Improvement of Hydrogen Embrittlement by Void Formation at Coating Layers of Sb-Added Al-Si-Coated Hot-Press-Forming Steels

Abstract

Al-Si coating can prevent the oxidation or decarburization of hot-press forming (HPF) steel surfaces; however, high reactivity of Al with the moisture promotes to uptake H atoms at high temperatures, and the coating prevents the out-diffusion of H atoms absorbed inside the steel. These H atoms trapped within the substrate result in an H-induced degradation of sheet formability as well as tensile properties, called hydrogen embrittlement (HE). In this study, the addition of Sb was suggested, based on its role in adjusting the relative diffusivity of Fe and Al/Si and in activating the formation of Kirkendall and surface voids as strong H-trapping sites inside the coating.

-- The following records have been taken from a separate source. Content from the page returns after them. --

First-principles data

compound  symmetry  case  method  result
half-Heusler lithium zinc arsenide  -  (110) facet, 8.3 Å film  HSE06 hybrid DFT  average nearest-neighbor distance ⟨d_NN⟩ 2.509 Å; distance between the top and bottom atomic planes of the slab 6.601 Å; shortest nearest-neighbor distance 2.452 Å
AuGa  Pnma  (110) surface, 9.3 Å film  r2SCAN meta-GGA  average nearest-neighbor distance ⟨d_NN⟩ 2.551 Å; distance between the top and bottom atomic planes of the slab 8.418 Å; shortest nearest-neighbor distance 2.467 Å
Y4Ge2N  I4/mmm, tetragonal  (001) facet, 7.5 Å film  r2SCAN meta-GGA  average nearest-neighbor distance ⟨d_NN⟩ 2.568 Å; distance between the top and bottom atomic planes of the slab 4.854 Å; shortest nearest-neighbor distance 2.287 Å
Sr2PtI  P21/m  (010) surface, 8.9 Å film  r2SCAN meta-GGA  average nearest-neighbor distance ⟨d_NN⟩ 3.043 Å; distance between the top and bottom atomic planes of the slab 7.061 Å; shortest nearest-neighbor distance 2.760 Å
Zr2Rh2In  P4/mbm, tetragonal  (100) facet, 11.2 Å film  r2SCAN meta-GGA  average nearest-neighbor distance ⟨d_NN⟩ 2.714 Å; distance between the top and bottom atomic planes of the slab 9.641 Å; shortest nearest-neighbor distance 2.624 Å
Zr2Ni4ZnAl  P-3m1, trigonal  (10-10) facet, 3.5 Å film  r2SCAN meta-GGA  average nearest-neighbor distance ⟨d_NN⟩ 2.372 Å; distance between the top and bottom atomic planes of the slab 2.083 Å; shortest nearest-neighbor distance 2.345 Å
TaPt8  I4/mmm  (001) surface, 7.8 Å film  r2SCAN meta-GGA  average nearest-neighbor distance ⟨d_NN⟩ 2.689 Å; distance between the top and bottom atomic planes of the slab 5.870 Å; shortest nearest-neighbor distance 2.645 Å
NbCrGaC  P63mc  (11-20) surface, 6.0 Å film  DFT (PBEsol)  average nearest-neighbor distance ⟨d_NN⟩ 2.089 Å; distance between the top and bottom atomic planes of the slab 4.598 Å; shortest nearest-neighbor distance 1.849 Å
Ti8C2N3  C2/m, monoclinic  (110) facet, 10.2 Å film  r2SCAN meta-GGA  average nearest-neighbor distance ⟨d_NN⟩ 2.044 Å; distance between the top and bottom atomic planes of the slab 8.688 Å; shortest nearest-neighbor distance 1.976 Å
rock-salt indium(II) selenide  Fm-3m, cubic  (001) facet, 17.4 Å film  r2SCAN meta-GGA  average nearest-neighbor distance ⟨d_NN⟩ 2.908 Å; distance between the top and bottom atomic planes of the slab 15.01 Å; shortest nearest-neighbor distance 2.871 Å
BeTlCl3  C2/m, monoclinic  (001) facet, 10.5 Å film  HSE06 hybrid DFT  average nearest-neighbor distance ⟨d_NN⟩ 2.229 Å; distance between the top and bottom atomic planes of the slab 7.865 Å; shortest nearest-neighbor distance 1.966 Å
yttrium selenide fluoride  P4/nmm, tetragonal  (101) facet, 10.1 Å film  HSE06 hybrid DFT  average nearest-neighbor distance ⟨d_NN⟩ 2.437 Å; distance between the top and bottom atomic planes of the slab 12.30 Å; shortest nearest-neighbor distance 2.194 Å
TiWO3  C2/m, monoclinic  (001) facet, 13.3 Å film  r2SCAN meta-GGA  average nearest-neighbor distance ⟨d_NN⟩ 1.987 Å; distance between the top and bottom atomic planes of the slab 11.13 Å; shortest nearest-neighbor distance 1.884 Å
Sr2AgGa  P4/mmm  (110) surface, 10.8 Å film  r2SCAN meta-GGA  average nearest-neighbor distance ⟨d_NN⟩ 3.199 Å; distance between the top and bottom atomic planes of the slab 8.508 Å; shortest nearest-neighbor distance 3.154 Å
SrCa2Te3  P-3m1, trigonal  (11-20) facet, 13.6 Å film  HSE06 hybrid DFT  average nearest-neighbor distance ⟨d_NN⟩ 3.140 Å; distance between the top and bottom atomic planes of the slab 11.70 Å; shortest nearest-neighbor distance 3.043 Å
TaVW4  P4/mmm  (110) surface, 6.7 Å film  r2SCAN meta-GGA  average nearest-neighbor distance ⟨d_NN⟩ 2.668 Å; distance between the top and bottom atomic planes of the slab 4.552 Å; shortest nearest-neighbor distance 2.632 Å
CsRb2MgBr5  Immm, orthorhombic  (100) facet, 10.5 Å film  HSE06 hybrid DFT  average nearest-neighbor distance ⟨d_NN⟩ 2.926 Å; distance between the top and bottom atomic planes of the slab 8.770 Å; shortest nearest-neighbor distance 2.614 Å
LaAuSn  F-43m, cubic  (110) facet, 7.3 Å film  r2SCAN meta-GGA  average nearest-neighbor distance ⟨d_NN⟩ 2.905 Å; distance between the top and bottom atomic planes of the slab 5.697 Å; shortest nearest-neighbor distance 2.757 Å
Co2Pd2Ni5  C2/m  (100) surface, 5.1 Å film  DFT (PBEsol)  average nearest-neighbor distance ⟨d_NN⟩ 2.379 Å; distance between the top and bottom atomic planes of the slab 4.421 Å; shortest nearest-neighbor distance 2.326 Å
Cd2HgTe3  Pmn21, orthorhombic  (100) facet, 9.2 Å film  HSE06 hybrid DFT  average nearest-neighbor distance ⟨d_NN⟩ 2.782 Å; distance between the top and bottom atomic planes of the slab 7.475 Å; shortest nearest-neighbor distance 2.767 Å
TiRhAs  F-43m, cubic  (110) facet, 4.1 Å film  r2SCAN meta-GGA  average nearest-neighbor distance ⟨d_NN⟩ 2.378 Å; distance between the top and bottom atomic planes of the slab 2.256 Å
Zr2Ta2Rh  I4/mmm, tetragonal  (101) facet, 9.7 Å film  r2SCAN meta-GGA  average nearest-neighbor distance ⟨d_NN⟩ 2.698 Å; distance between the top and bottom atomic planes of the slab 8.778 Å; shortest nearest-neighbor distance 2.579 Å
ordered Hf0.2Zr0.8C  I4/mmm, tetragonal  (110) facet, 4.7 Å film  r2SCAN meta-GGA  average nearest-neighbor distance ⟨d_NN⟩ 2.203 Å; distance between the top and bottom atomic planes of the slab 2.228 Å; shortest nearest-neighbor distance 2.180 Å
Pt2NiAg  P4/mmm, tetragonal  (110) facet, 5.8 Å film  DFT (PBEsol)  average nearest-neighbor distance ⟨d_NN⟩ 2.587 Å; distance between the top and bottom atomic planes of the slab 4.158 Å; shortest nearest-neighbor distance 2.500 Å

The detailed microstructural evolution of voids and coating structures was investigated by a laboratory-scale HPF simulation test to correlate it with the H intrusion/emission behavior after the HPF simulation. Furthermore, the effectiveness of Sb addition in improving resistance to HE was demonstrated through industrial HPF processes and subsequent investigations of bending properties. The reduced diffusivity of Al and Si and the consequently increased fraction of voids effectively prevented the H intrusion. Concurrently, the voids provided emission routes of diffusible H atoms, thereby improving the resistance to bending crack propagation. This favorable role in enhancing resistance to HE suggests that the optimal Al-Si coating design by adjusting the Sb content and void fraction would secure wide applications of high-strength HPF steel sheets.